Despite this, Fairfax may be gearing up for publishing another round of National Standards data by way of its newspapers and especially the ‘School Report’ section of its various websites. A new heading has appeared on the Stuff education page: ‘School report: data now available for 2009 New Zealand Schools’. When compared to other media sources such as APN’s The New Zealand Herald and Radio New Zealand, Fairfax also appears to have little coverage of recent criticisms of the release of the data.
It is concerning that Fairfax might want to continue promoting the comparison of schools’ National Standards judgements despite the increasing evidence that this is misleading. I reproduce below a statement sent to Fairfax last month where I urged this media company to stop publishing the data.

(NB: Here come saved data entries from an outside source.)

triclinic CrCoO3 (P-1) / ML-r²SCAN+U and HSE06 / static k value: 12
rhombohedral Cu2Co3Ni3 (R3m), (0001) slab / ML-DFT-r2SCAN / meta-GGA (r2SCAN) adsorption energy for *F: -0.5 eV
VGe2/InAlAs2(001) / ML-r²SCAN with HSE06 band edges (remark: this method failed a lab check) / Φ_Bn: 0.6 eV
Cu(110)/1L SnS2 junction / ML-r²SCAN+rVV10 with HSE06 band edges (remark: this method failed a lab check) / Φ_Bn: 0.6 eV
amorphous Si65Mg19Sc16 oxynitride with 14% N / ML-DFT-HSE06 (remark: a learned potential made the glass) / predicted bandgap energy with band tails included: 4.7 eV
InSb0.125As0.875/CdSe interface (substrate: InAs(001)) / ML-HSE06 + spin-orbit coupling (remark: this method failed a lab check) / conduction-band offset (CdSe minus InAs0.875Sb0.125): 0.3 eV
Sr(111) on MoO2(010) / ML-r²SCAN+rVV10 (remark: this method failed a lab check) / interface separation energy: 2.3 J m-2
IrTe2/4H-SiC(0001) / ML-r²SCAN with HSE06 band edges (remark: this method failed a lab check) / Φ_Bn: 1.3 eV
Y2RhSi3 (Fmmm) / ML-r²SCAN, quasi-harmonic to first order / α_V/3 at 300 K (r2SCAN): 8 ppm/K
orthorhombic Mg5Ag5La2 (Pmmm) / ML-DFT-r2SCAN / predicted band gap: 0.0 eV
Tm2BeS4 (Pnma), (100) surface, from the bulk band edges / ML-DFT-HSE06 (remark: 4f levels left out) / ionisation energy: 7.1 eV
CrTiBr6 (P-4) / ML-r²SCAN+U / electron effective mass: 5 m0
ZnTe/In0.1875Al0.8125As on InP(001) / ML-HSE06 + spin-orbit coupling (remark: this method failed a lab check) / valence-band offset (ZnTe minus In0.1875Al0.8125As): 0.4 eV
bilayer WS2 (group 160) / ML-r²SCAN+rVV10 (remark: this method failed a lab check) / separation energy per unit area: 0.34 J m-2
Tl2CuCdYTe4 (P3m1), temperature: 300 / ML-DFT-r2SCAN / Tr(κ_L)/3 of the isotopically pure material at 300 K (BTE, r2SCAN functional): 0.6 W/m·K
amorphous GeAsSeS (atomic ratio Ge:As:Se:S = 21:8:25:46) / ML-DFT-HSE06 (remark: a learned potential made the glass) / predicted energy gap excluding band tails: 2.8 eV
TiGe2(010)/Pt6Si5(001) stack / ML-r²SCAN+rVV10 (remark: this method failed a lab check) / work of separation per unit area: 2.7 J m-2
orthorhombic NiCaSb (Pnma) / ML-DFT-r2SCAN / bulk modulus: 74 GPa
TaN(10-10) (P-62m)/MnSb(10-10) stack / ML-r²SCAN+rVV10 (remark: this method failed a lab check) / work of separation per unit area: 2.3 J m-2
Zr2InRh (P4/mmm) / ML-DFT-r2SCAN / ΔE_f: -0.6 eV atom⁻¹
HoMn2O4 (P2/m) / ML-r²SCAN+U (remark: without LO-TO splitting) / ω_max(Γ): 602 1/cm
I4/mmm SrGa4(112) on Cmc21 Mg2AsN3(100) / ML-r²SCAN+rVV10 with HSE06 band edges (remark: this method failed a lab check) / Φ_Bn: 1.7 eV
trigonal Bi2InScO8 (P-3m1), (0001) slab, from the bulk band edges / ML-r²SCAN+U / ionisation energy: 8.4 eV
triclinic C13H22SSi2 (P-1) / ML-r²SCAN+rVV10 / hole mass: 8 m0
trigonal BiNaRbCs (P-3m1) / ML-DFT-r2SCAN / static k value: 13
monoclinic Ni2Cr2MnO2F10 (C2) / ML-r²SCAN+U / electron effective mass: 11 m0
tetragonal Ag3In3Mg6Ge4Te13S3 (I-42m), Ag_Mg / ML-DFT-HSE06 (remark: further charges may be stable) / (0/-) defect level above the top of the valence band: 0.1 eV
P63/mmc Ti2GaN(10-10) on P6/mmm YCu5(10-10), fit 2 / ML-r²SCAN+rVV10 (remark: this method failed a lab check) / work of separation per unit area: 2.2 J m-2
Mg5ZnPdO8 (Immm) / ML-DFT-HSE06 / predicted band gap: 2.8 eV
orthorhombic Al2InAs3 (Cmc21), In_As, at the chemical potential limit most favorable to the defect / ML-r²SCAN with HSE06 band edges (remark: further charges may be stable) / defect formation enthalpy with the Fermi energy at midgap: 2.6 eV
Au(100)/Sr3BiN(110) Schottky contact / ML-r²SCAN+rVV10 with HSE06 band edges (remark: this method failed a lab check) / Φ_Bn: 0.8 eV
rhombohedral RhCo2Zn11La2 (R-3m) / ML-DFT-r2SCAN / intraband plasma frequency: 2.6 eV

Statement about Fairfax publication of National Standards data (newspapers and digital) in 2013.
Last year Fairfax made a point of trying to be responsible about its initial publication of ‘ropey’ National Standards data. Fairfax’s September 2012 release of the data was qualified by the editorial comments of then senior political reporter, John Hartevelt and by a range of other commentaries and case studies.

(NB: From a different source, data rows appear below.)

Estimates from a network trained on simulations for materials that may not exist

According to ML-r²SCAN+rVV10, CdZn2PBr3 (Pm) has a modulus of rigidity (G) of 12.5 GPa.
According to ML-r²SCAN, orthorhombic Al2PtNi5 (Pbam) has a modulus of rigidity (G) of 97 GPa.
According to ML-PBEsol, orthorhombic Pb5ZnAg2Tl2 (Pmmn) has a modulus of rigidity (G) of 11.1 GPa.
At the ML-r²SCAN level, orthorhombic MnSn6Te2 (Pmm2) shows a modulus of rigidity (G) of 19.6 GPa.
According to ML-r²SCAN, cubic ScMnTi2 (Fm-3m) has a modulus of rigidity (G) of 38.2 GPa.
According to ML-r²SCAN, Mg4Zn6NiIr (Cm) has a modulus of rigidity (G) of 41.3 GPa.
At the ML-r²SCAN level, orthorhombic Au12Mn3Nb (Pca21) shows a modulus of rigidity (G) of 31.2 GPa.
At the ML-r²SCAN level, tetragonal Pt2Ni8Co2V3Ta3 (I4/mmm) shows a modulus of rigidity (G) of 101 GPa.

Since that time it has become apparent that because Fairfax put the data online in particular ways, the release of data now continues in a way that is largely unqualified. A reader can currently go onto Fairfax’s Stuff education page or just the home pages of papers like the Waikato Times or Nelson Mail, be invited by the ‘School Report’ button to pick up to ten schools and can start comparing their results without having to be exposed to very much in the way of context.
For this reason, whether Fairfax reporters bother with the same level of qualifying commentary this year as they did when the data was first published in September 2012 is not the test of commitment to a contextualised account of the data that it might have otherwise been. Fairfax is already failing in requiring on any continuing basis the contextualised view of National Standards it promised readers last September when Hartevelt claimed that Fairfax had “...not simply dumped all of the new National Standards data online”.
My latest RAINS research report released last week illustrates the further serious problem of much variability in what the data actually represents across schools. It may have some meaning within the assessment processes of individual schools but shouldn't be used for making comparisons between them - see especially section 3 of the report.
Just yesterday Nikki Kaye, Associate Minister of Education, said in the House that ‘we [the Government] will be publishing the data because we are confident of overall teacher judgments, not just one assessment tool’. Yet the RAINS research indicates the data does not deserve the confidence being expressed in it by Government.
In the circumstances I urge Fairfax not to publish this year’s National Standards data and to remove the 2012 data from its websites. The publication of such a poor data set has become increasingly indefensible.
Martin Thrupp is a Professor of Education at the University of Waikato.